New joint appointment
Pace´s research could take a leap forward, and more students could have the chance to work in that environment, thanks to a new partnership between the lab and the university. UofSC professor Hans-Conrad zur Loye now has a joint appointment position with Savannah River National Laboratory (SRNL). This position provides more opportunities for faculty and students to collaborate with laboratory scientists and visit the site for research.
“My joint appointment will connect our state’s flagship university with our state’s national laboratory – a win-win for South Carolina,” zur Loye says.
Zur Loye is the director of UofSC's Center for Hierarchical Waste Form Materials. That center was created in 2016 when the Department of Energy awarded UofSC an Energy Frontier Research Center grant with the goal of creating crystal structures that can contain nuclear waste, keeping the radiation locked away until it has fully decayed. (That grant was recently renewed.) The crystal structures have the potential to help process nuclear waste more efficiently, requiring less time and space to process and store radioactive material.
That research was what convinced Pace to attend UofSC for her doctoral program.
"I would be able to work on something that is a real problem and is also very collaborative," she says. “I would be able to establish research collaborations with people from all across the field.”
My joint appointment will connect our state’s flagship university with our state’s national laboratory – a win-win for South Carolina.
— Hans-Conrad zur Loye
The Center for Hierarchical Waste Form Materials includes undergraduate and graduate students, postdoctoral fellows, faculty and other researchers at eight universities and organizations, including SRNL. Zur Loye says the collaboration with SRNL will grow stronger with the joint appointment.
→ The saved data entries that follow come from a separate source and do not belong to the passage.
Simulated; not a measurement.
{"material": "amorphous Sb₂₇Si₁₉Se₅₄", "nominal_atomic_percent": {"Sb": 27.0, "Se": 54.0, "Si": 19.0}, "how_its_cells_were_made": "A learned potential (a NEP) cooled 6 melts of about 100 atoms (starting temperature 1200 K) at 0.7 K/ps, under 0.3 GPa, and another, PET-MAD, annealed them. VASP, in r²SCAN+rVV10 without spin, then relaxed each glass's atoms and volume at 0 K. The melts were cooled under a load, which was chosen to bring six trial glasses near their measured densities. So fast a quench leaves more disorder than a real glass has, and the composition may really crystallise or unmix.", "cell": "Number 1 of 6. One cell's values scatter about the glass's.", "atoms_in_the_cell": {"Sb": 26, "Se": 53, "Si": 19}, "structure": {"method": "A learned potential's quench, last relaxed in r²SCAN+rVV10 by our DFT code.", "cubic_cell_side_angstrom": 14.502, "positions_angstrom": {"Sb": [[12.73, 3.64, 9.33], [9.49, 13.92, 6.43], [9.8, 4.75, 0.42], [3.4, 10.85, 11.2], [8.79, 1.84, 8.42], [2.29, 3.15, 9.41], [1.66, 0.68, 12.9], [1.7, 12.54, 14.22], [11.54, 0.85, 5.07], [12.13, 7.6, 6.59], [9.96, 9.9, 9.69], [10.09, 7.65, 0.74], [6.53, 5.94, 14.36], [7.2, 12.73, 10.9], [3.19, 7.75, 8.65], [8.33, 13.4, 13.51], [2.53, 5.03, 5.42], [10.5, 3.23, 6.55], [11.12, 1.29, 1.45], [8.69, 1.64, 12.67], [6.61, 3.78, 9.04], [3.87, 5.05, 7.97], [1.96, 7.84, 6.02], [12.39, 12.35, 3.37], [8.37, 2.21, 1.0], [7.41, 7.95, 1.8]], "Se": [[6.84, 10.2, 11.17], [0.3, 6.48, 9.54], [4.13, 11.88, 13.41], [1.61, 12.69, 10.45], [12.36, 4.19, 0.72], [11.6, 1.05, 13.35], [14.16, 10.51, 8.52], [13.31, 9.34, 4.98], [11.19, 5.81, 9.35], [4.76, 7.25, 12.99], [1.32, 9.4, 11.9], [8.07, 0.35, 4.36], [3.03, 4.17, 11.69], [0.8, 12.55, 5.11], [13.29, 0.64, 7.0], [4.38, 4.96, 1.22], [9.7, 12.52, 10.0], [8.44, 7.32, 12.48], [4.18, 0.99, 13.5], [10.24, 4.53, 12.39], [7.13, 11.64, 7.05], [0.83, 2.14, 0.38], [10.57, 11.51, 5.75], [2.62, 13.66, 1.9], [2.47, 0.69, 6.69], [1.19, 6.2, 14.05], [0.08, 6.33, 3.11], [9.04, 4.13, 4.57], [12.85, 11.7, 11.95], [10.91, 7.23, 3.22], [0.12, 4.45, 6.36], [2.91, 8.48, 1.56], [13.56, 13.54, 1.25], [4.99, 9.39, 4.68], [5.84, 6.05, 4.87], [6.57, 3.34, 12.17], [10.04, 10.46, 13.58], [4.32, 1.48, 9.73], [12.54, 7.89, 12.27], [6.76, 13.85, 1.13], [3.52, 11.52, 7.54], [4.62, 12.95, 4.54], [10.37, 13.17, 1.76], [6.73, 9.93, 0.28], [0.32, 1.68, 3.79], [11.01, 1.77, 9.91], [13.8, 3.64, 11.75], [8.11, 5.65, 7.83], [6.26, 2.72, 6.58], [7.76, 11.1, 3.32], [5.72, 8.35, 8.19], [8.51, 8.44, 5.77], [13.69, 9.18, 1.26]], "Si": [[0.83, 7.58, 1.33], [12.73, 7.35, 10.06], [12.29, 9.19, 8.66], [11.43, 9.88, 11.84], [14.49, 6.58, 7.2], [2.86, 13.06, 5.98], [8.27, 13.25, 2.78], [12.04, 3.31, 13.11], [8.49, 10.7, 5.46], [6.24, 8.02, 6.02], [0.5, 0.26, 5.58], [4.52, 2.45, 11.83], [13.03, 8.03, 3.14], [3.35, 6.66, 0.19], [8.01, 9.44, 12.99], [0.75, 0.44, 1.9], [0.15, 10.97, 10.73], [7.33, 4.65, 5.98], [5.16, 11.27, 5.97]]}}, "density": {"method": "The volume that VASP's r²SCAN+rVV10 gave after the learned potential's quench.", "known_error": "It was about 4% under the measured density in 32 chalcogenide glasses and films.", "g_per_cm3": 4.29}, "thermal_conductivity": {"method": "Calculated by the harmonic theory of Allen and Feldman, in r²SCAN+rVV10 without spin, by our plane-wave PAW DFT code. That relaxed the cell's atoms again at its volume, to 0.003 eV/Å, and found its force constants by perturbation theory, at 300 eV and Γ. They were interpolated to 4×4×4 wavevectors. The long-ranged forces of the Born charges are left out in this cell, where the filled and empty levels at that k-point, which may be a defect's, lie within 0.5 eV, and the levels there are smeared by 0.05 eV. A mode's diffusivity sums its couplings to the others by the heat flux, and we gave that sum's delta function a Gaussian's standard deviation of 0.43 meV, which is four spacings of the lower half of the modes. The modes have Bose–Einstein statistics, and the structure is frozen at every temperature. Anharmonicity, the long free paths of sound waves, any electrons' heat and a film's interfaces are left out.", "known_error": "It usually reads low, and it failed its check on changes. For about 35 chalcogenide glasses and films at room temperature, it gave a median of about 0.75 of the measured value, and 0.6 to 1.15 for eight in ten. Most bulk selenides read about 0.7, as did Ge₂Sb₂Te₅, the best-measured film, while one laboratory's films and two Te-rich glasses mostly read high. It followed the changes among bulk Ge–Ga–Se glasses, but among like tellurides it did worse than assuming none. Other temperatures are unchecked, and many such glasses soften or crystallise below 600 K.", "at_300_k_w_per_m_k": 0.119, "along_x_y_and_z_at_300_k_w_per_m_k": [0.142, 0.114, 0.101], "by_temperature_w_per_m_k": {"100 K": 0.108, "150 K": 0.114, "200 K": 0.117, "250 K": 0.118, "300 K": 0.119, "400 K": 0.12, "500 K": 0.121, "600 K": 0.121}}, "run_times": ["r²SCAN+rVV10 relaxation, perturbation theory and Allen–Feldman sums in our DFT code (98 atoms): 811 s on 16 vCPUs (AMD EPYC)."]}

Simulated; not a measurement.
{"formula": "NbV5Sn2", "space_group": "P-4m2", "property": "magnetocrystalline anisotropy and orbital moments", "method": {"name": "r²SCAN with spin–orbit coupling, by second variation with a local stand-in for r²SCAN's exchange–correlation kernel in the spins' response", "program": "dft", "known_error": "On 20 ferromagnetic metals in our tests, given their measured structures and orders, it had the measured easy direction for 15 and the anisotropy constant within a factor of two for 10, but another order can reverse its sign."}, "notes": ["Orbital moments are means over a site's atoms, within atomic spheres, in second variation, and positive where parallel to the atom's spin.", "The finest k-mesh has 2,000 points, with 146 empty bands and a smearing of 0.1 eV.", "The anisotropy is for 0 K, and includes the dipolar energy. We haven't tested the orbital moments against measurements.", "The remaining notes are on the crystal's structure and ground state.", "r²SCAN can give a metal moments that are too large, or that the real one lacks, and can choose the wrong order."], "caution": "Some of these results are doubtful; see the notes after them.", "structure": {"cell": {"a": 5.049, "c": 5.081}, "sites": [["Nb", "1a", 0, 0, 0], ["V", "1d", 0, 0, 0.5], ["V", "4k", 0.2478, 0.5, 0.2374], ["Sn", "2g", 0, 0.5, 0.7344]], "relaxed_in": "r²SCAN", "starting_structure": "a calculated one from the Open Quantum Materials Database"}, "values": {"anisotropy_constant_MJ_per_m3": 0.11, "anisotropy_energy_meV_per_magnetic_atom": 0.018, "easy_axis": "[1 −1 0]", "hard_axis": "c", "direction_is_clear_of_the_k_point_error": true, "orbital_moments_μB": {"spins along [1 −1 0]": {"Nb": -0.005, "V1": -0.024, "V2": -0.023}, "spins along [110]": {"Nb": -0.005, "V1": -0.024, "V2": -0.022}}}, "ground_state": {"method": "r²SCAN", "program": "dft", "energy_above_hull_meV_per_atom": 37, "magnetic_order": "antiferromagnetic", "kind_of_order_is_decided_in_this_method": false}, "notes_on_the_results": {"notes": ["In the calculated order, spins are opposed in all of the V2–V2 pairs at 2.50 Å and in all at 2.55 Å. An element's sites are numbered as they come in the structure. The real crystal's pattern can be another.", "Spin–orbit coupling is added to the collinear state by second variation. In r²SCAN the spin moments within atomic spheres are Nb ±0.14; V1 ±1.09; V2 ±1.42 and ±1.19 μB.", "The easiest direction is [1 −1 0]. Spins along [110] cost 0.0181 meV per magnetic atom more, and along c, the hardest, 0.0304. The barrier between the first two is K = 0.112 MJ/m³, to within about 0.028 from the k-points and their smearing. The order has less symmetry than the crystal, and these directions are for one of its domains.", "In meV per magnetic atom, the energy along [110] less that along [1 −1 0] is made of +0.0214 from spin–orbit coupling in second variation and −0.0032 from the dipolar fields of every atom's moment (without a sample's shape). Half the change in each element's spin–orbit energy is Nb +0.0041, V +0.0284, Sn −0.0113. That splits what two elements cause together equally between them, and would add up to the first part if second order were exact.", "The DFT code's own check of how the spins respond is poor here, so second variation may be far off a self-consistent result.", "The remaining notes are on the crystal's structure and ground state.", "The magnetic order is undecided, since the lowest states are too close to rank with confidence.", "In its magnetic order, a distortion strains the crystal by up to 0.4% and shifts atoms by up to 0.06 Å, which is averaged out in the structure that is given."]}, "run_times": {"this_property": ["r²SCAN single point with force-theorem magnetic anisotropy, 2 runs (16 atoms, 250 k-points, spin-polarised): 5.2 min and 17 min (2,000-point k-mesh for the non-self-consistent bands) on 16 vCPUs (AMD EPYC).", "pymatgen, Ewald sums of magnetic dipoles: 1 s on 4 vCPUs (AMD EPYC).", "Together these used 6.0 vCPU-hours."]}}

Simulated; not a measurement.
{"formula": "Sn4O(PO4)2", "space_group": "P2_1/c", "property": "relaxed structure and formation energy", "method": {"name": "r²SCAN", "program": "dft", "known_error": "On oxides and halides in our tests, it missed measured formation enthalpies by 0.07 eV per atom and volumes by 1% on average. Its competing phases and elements may have used any of our builds. Put on one zero, their energies agreed within 0.13 meV per atom in nine of ten, but about one magnetic run in fifty ended in another state."}, "notes": ["A learned potential took the relaxation's first steps, and DFT finished it. No distortion of lower symmetry was looked for, except any that an order of spins or orbitals brings, so the crystal may be unstable against one.", "The values with spin–orbit coupling rest on a further run, with no atom moved. All the others leave it out.", "The hull is built from a list of measured and predicted phases of these elements, in the same method. Most of those were relaxed by a learned potential and then loosely by DFT, which in a few left the potential's cell as it was.", "A label such as Sn1 counts that element's sites, in the structure's order.", "The formation energy is relative to grey Sn, black P (measured enthalpies usually start from red P or else from white P, which lies higher) and O₂ molecules.", "The relaxed crystal is itself among the listed phases, one from the Materials Project.", "The gap in r²SCAN is typically 20 to 30% too narrow, by our tests."], "values": {"formation_energy_eV_per_atom": -1.912, "energy_above_hull_meV_per_atom": 2, "cohesive_energy_eV_per_atom": 4.94, "band_gap_eV": 3.55, "gap_is_direct": false, "least_direct_gap_eV": 3.58, "density_g_per_cm3": 4.63, "volume_Å3_per_atom": 16.26, "magnetic_order": "none", "formation_energy_with_spin_orbit_eV_per_atom": -1.905, "band_gap_with_spin_orbit_eV": 3.53, "least_direct_gap_with_spin_orbit_eV": 3.56, "dimensions_of_bonding": 3, "is_polar": false, "nearest_neighbours_Å": {"P–O": 1.52, "Sn–O": 2.08}, "neighbours": {"Sn1 and Sn4": "3 O at 2.08 to 2.21 Å [SnO₃ trigonal pyramid]", "Sn2": "4 O at 2.11 to 2.52 Å [SnO₄, all to one side, with angles of 73 to 153°]", "Sn3": "3 O (1 at 2.10, 1 at 2.13 and 1 at 2.15 Å) [SnO₃ trigonal pyramid]", "P1 and P2": "4 O at 1.52 to 1.58 Å", "O1": "1 P at 1.58 Å and 2 Sn at 2.16 and 2.52 Å", "O2, O4, O6, O7, O8 and O9": "1 P at 1.52 to 1.54 Å and 1 Sn at 2.10 to 2.21 Å (P–O–Sn 116 to 152°)", "O3": "3 Sn (1 at 2.08, 1 at 2.10 and 1 at 2.11 Å)", "O5": "1 P at 1.56 Å and 2 Sn at 2.20 and 2.36 Å"}, "shortest_distances_of_other_pairs_Å": {"Sn–Sn": 3.44}, "lowest_mixture_of_other_formulas": [{"formula": "Sn5O2(PO4)2", "space_group": "P-1", "share_of_atoms": 0.567, "formation_energy_eV_per_atom": -1.854, "structure_is_from": "the Materials Project"}, {"formula": "Sn3(PO4)2", "space_group": "P2_1/c", "share_of_atoms": 0.433, "formation_energy_eV_per_atom": -1.993, "structure_is_from": "the Materials Project"}], "energy_above_that_mixture_meV_per_atom": 2}, "structure": {"cell": {"a": 7.432, "b": 9.544, "c": 14.729, "beta": 110.93}, "sites": [["Sn", "4e", 0.1021, 0.178, 0.3992], ["Sn", "4e", 0.166, 0.1228, 0.6712], ["Sn", "4e", 0.3455, 0.0222, 0.1187], ["Sn", "4e", 0.3566, 0.6647, 0.9048], ["P", "4e", 0.0718, 0.5735, 0.3375], ["P", "4e", 0.4044, 0.6611, 0.146], ["O", "4e", 0.02, 0.188, 0.2429], ["O", "4e", 0.0832, 0.5159, 0.6447], ["O", "4e", 0.1151, 0.5402, 0.8846], ["O", "4e", 0.1876, 0.6578, 0.4289], ["O", "4e", 0.1934, 0.6101, 0.1239], ["O", "4e", 0.206, 0.0225, 0.8063], ["O", "4e", 0.4214, 0.6831, 0.6697], ["O", "4e", 0.4639, 0.0749, 0.269], ["O", "4e", 0.4638, 0.6265, 0.0582]], "relaxed_in": "r²SCAN", "before_relaxation": {"source": "a calculated one from the Materials Project", "space_group": "P2_1/c", "cell": {"a": 7.524, "b": 9.701, "c": 14.926, "beta": 110.66}, "sites": [["Sn", "4e", 0.0993, 0.1792, 0.3965], ["Sn", "4e", 0.1677, 0.1207, 0.6718], ["Sn", "4e", 0.347, 0.02, 0.1175], ["Sn", "4e", 0.3564, 0.6621, 0.9059], ["P", "4e", 0.0737, 0.5734, 0.3402], ["P", "4e", 0.4083, 0.6614, 0.1473], ["O", "4e", 0.0184, 0.1869, 0.2393], ["O", "4e", 0.0792, 0.5146, 0.6397], ["O", "4e", 0.114, 0.539, 0.886], ["O", "4e", 0.1927, 0.6558, 0.431], ["O", "4e", 0.1978, 0.6114, 0.1239], ["O", "4e", 0.2049, 0.0234, 0.8082], ["O", "4e", 0.4254, 0.6838, 0.6714], ["O", "4e", 0.4626, 0.0759, 0.2679], ["O", "4e", 0.4714, 0.6276, 0.0607]]}}, "notes_on_the_results": {"notes": ["Through its 3 to 4 O, each Sn shares an edge with 0 to 1 Sn, and corners with 0 to 2 Sn (Sn–O–Sn 118 to 128°) and 2 to 3 P. Through its 4 O, each P shares corners with 5 Sn.", "Another structure of this formula, one from the Materials Project in space group P2_1/c too but with its atoms arranged differently, lies 12 meV per atom above the crystal.", "No moments survive from a start with parallel spins.", "The band gap is indirect, from a point near k = (0.26, 0, 0.04) to a point near k = (0, 0.4, 0). The least direct gap lies at a point near k = (0.37, 0, −0.2). Here k is in the reciprocal axes of the conventional cell."]}, "run_times": {"relaxation_and_ground_state": ["The learned potential PET-MAD, first guess at the structure, which DFT may not use (60 atoms): 17 s on 4 vCPUs (AMD EPYC).", "r²SCAN single point, 2 runs (60 atoms): 28 s (12 k-points, spin-polarised) and 28 s (40 k-points) on 16 vCPUs (AMD EPYC).", "r²SCAN single point (60 atoms, 6 k-points): 25 s on 4 vCPUs (AMD EPYC).", "r²SCAN relaxation (60 atoms, 12 k-points, 6 steps): 37 s on 16 vCPUs (AMD EPYC).", "r²SCAN single point with band energies, 3 runs (60 atoms, 12 k-points): from 24 s (bands at 14 k-points) to 71 s (bands at 81 k-points) on 16 vCPUs (AMD EPYC), summing to 2.7 min.", "r²SCAN+SOC single point with band energies (60 atoms, 6 k-points, bands at 15 k-points): 64 s on 16 vCPUs (AMD EPYC).", "Together these used 87 vCPU-minutes."]}}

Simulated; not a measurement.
{"formula": "BaZnAsF", "space_group": "P4/nmm", "property": "point defect", "of": {"defect": "F on As's site"}, "method": {"name": "DD-RSH-CAM supercell at one k-point, with the atoms held where r²SCAN left them after a search in PBEsol, and corrected for its size", "program": "VASP 6.6.1, with our DFT code for the band gap and the permittivities, and pydefect 0.10.1 for the correction"}, "notes": ["Charges from +2 to 0 were calculated, in a supercell of 48 atoms whose images lie 9.5 Å apart. There, at one mean-value k-point, away from Γ, VASP relaxed eleven defect structures with PBEsol, and then, with r²SCAN, the best at each charge that the defect held. A relaxation stops, often at its first step in the second functional, once it is predicted to gain under 4 meV more in the first or 8 meV in the second, and that gain is counted. One that runs out of steps may have up to 50 meV left. The size correction (after Kumagai and Oba) uses a static permittivity of 13.5 to 17.8 by axis.", "Only the nearest neighbours are listed, so longer bonds may be left out.", "In our tests on seven alkali halides, DD-RSH-CAM's gap was within 0.45 eV of the measured one in five, and 0.8 and 1.3 eV too wide in the two fluorides. So this gap may be too wide, and levels may lie nearer one edge or both than is given."], "caution": "Some of these results are doubtful; see the notes after them.", "values": {"host_band_gap_eV": 1.45, "stable_charges": [2, 0], "further_charges_may_be_stable": true, "transition_levels": [{"charges": "+2/0", "above_valence_band_eV": 0.74, "below_conduction_band_eV": 0.71}]}, "structure": {"origin_choice": 2, "cell": {"a": 4.234, "c": 9.566}, "sites": [["Ba", "2c", 0.25, 0.25, 0.3366], ["Zn", "2a", 0.75, 0.25, 0], ["As", "2c", 0.25, 0.25, 0.8455], ["F", "2b", 0.75, 0.25, 0.5]], "relaxed_in": "r²SCAN", "starting_structure": "a calculated one from the Materials Project"}, "ground_state": {"method": "r²SCAN", "program": "our DFT code", "energy_above_hull_meV_per_atom": 0, "magnetic_order": "none"}, "notes_on_the_results": {"notes": ["VASP then ran DD-RSH-CAM on three of the defect's structures and on the perfect cell, with the atoms held. Those are the states that were stable in r²SCAN or might become so, and the hybrid hasn't tested any other charge. The valence-band top is the perfect cell's highest level, moved by r²SCAN's step from its k-point to the true top, and the gap of 1.5 eV is DD-RSH-CAM's by our DFT code. DD-RSH-CAM's share of exact exchange falls from 100% at short range to 14% at long range, which is the inverse of the crystal's electronic permittivity, and is half way between at 0.4 Å.", "As the Fermi level rises through the gap, the defect's charge goes from +2 to 0. (+2/0) lies 0.74 eV above the valence-band top and 0.71 eV below the conduction-band bottom. It takes more than one electron at once, but there the charge +1 lies 0.03 eV higher, so near that a negative U isn't shown. No negative state was found to be stable in the gap.", "Counting from the valence-band top, the study from r²SCAN's energies, in HSE06's gap of 1.0 eV, has (+2/0) at 0.49 eV. That puts (+2/0) 0.51 eV below HSE06's conduction-band bottom.", "At a charge of +2, it has 4 Ba at 2.86 to 2.98 Å and 4 F at 3.04 to 3.09 Å, where As had 4 Zn at 2.58 Å and 4 Ba at 3.46 Å (of which 4 Zn are now 3.68 to 3.76 Å away), and lies 1.2 Å off the site. At a charge of 0, it has 4 F at 2.83 Å and 5 Ba at 2.83 to 3.21 Å, where As had 4 Zn at 2.58 Å and 4 Ba at 3.46 Å (of which 4 Zn are now 3.69 to 3.77 Å away), and lies 1.7 Å off the site.", "No run was made at a negative charge, since the search stops where PBEsol shows no level of the defect's own for more electrons, so such a state isn't ruled out.", "The remaining notes are on the crystal's structure and ground state.", "At its size, the gap in r²SCAN is typically 20 to 40% too narrow, by our tests, and can be under half the real one."], "on_the_method": {"known_error": "This sort of defect wasn't checked systematically, but donors' levels deeper than 0.1 eV were 0.4 eV from measured ones on average, and anion vacancies' 0.2 eV."}}, "run_times": {"this_property": ["Our DFT code, r²SCAN DFPT permittivity and Born charges with their ground state (8 atoms, 256 k-points, further k-points of its own for the field's response): 53 s on 16 vCPUs (AMD EPYC).", "Our DFT code, RPA@r²SCAN dielectric matrix at one q-point with its ground state (8 atoms, 4 k-points, 715 empty bands, 150 eV screening cutoff): 21 s on 16 vCPUs (AMD EPYC).", "Our DFT code, DD-RSH-CAM single point (8 atoms, 147 k-points): 65 s on 16 vCPUs (AMD EPYC).", "Our DFT code, r²SCAN single point (8 atoms, 64 k-points): 8 s on 4 vCPUs (AMD EPYC).", "Our DFT code, HSE06 single point (8 atoms, 147 k-points): 38 s on 16 vCPUs (AMD EPYC).", "Our DFT code, r²SCAN single point with band energies (8 atoms, 147 k-points, bands at 4 k-points): 7 s on 4 vCPUs (AMD EPYC).", "Our DFT code, r²SCAN DFPT Γ-point phonons, permittivity and Born charges with their ground state (8 atoms, 256 k-points, further k-points of its own for the field's response): 78 s on 16 vCPUs (AMD EPYC).", "pydefect, finite-size charge corrections, 11 runs: 2 to 3 s each on 4 vCPUs, summing to 23 s.", "Its runs, timed or not, include those on the perfect crystal, and the semilocal search for the defect's structures."]}}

“I have greatly enjoyed and benefitted from working with the excellent scientists at SRNL during the past several years, and I am looking forward to the joint exploration of new waste form materials, including the crystal growth of new transuranic element-containing hierarchical materials,” zur Loye says.
Zur Loye’s expertise in radiochemistry and inorganic materials science will enhance the waste forms research and other work at SRNL.
“We are thrilled to have Dr. zur Loye join the lab,” says Dr. Vahid Majidi, laboratory director. “We (SRNL) are at a transformational time and Dr. zur Loye’s arrival is aligned with our long-term strategic plan to lead in scientific innovations and enhance our partnership with local universities and colleges for the future workforce.”
The joint appointment provides a unique talent pipeline for both the university and the laboratory.
“This partnership will open more opportunities for our students to have hands-on experience beyond the classroom,” says Lacy K. Ford, dean of the UofSC College of Arts and Sciences. “Students will be able to work in a national laboratory setting as interns, research assistants or postdocs, and we hope graduates may ultimately work there as employed scientists. Their work on scientific research of national importance will set the stage for a strong career."
For Pace, this means good news for her and for students who will follow after her.
“Going there as a student is really eye-opening because you get exposed to more career opportunities,” she says. “It gives the students the opportunity to see what working in the real world is like.”
Anything that you want to do is possible in terms of the science.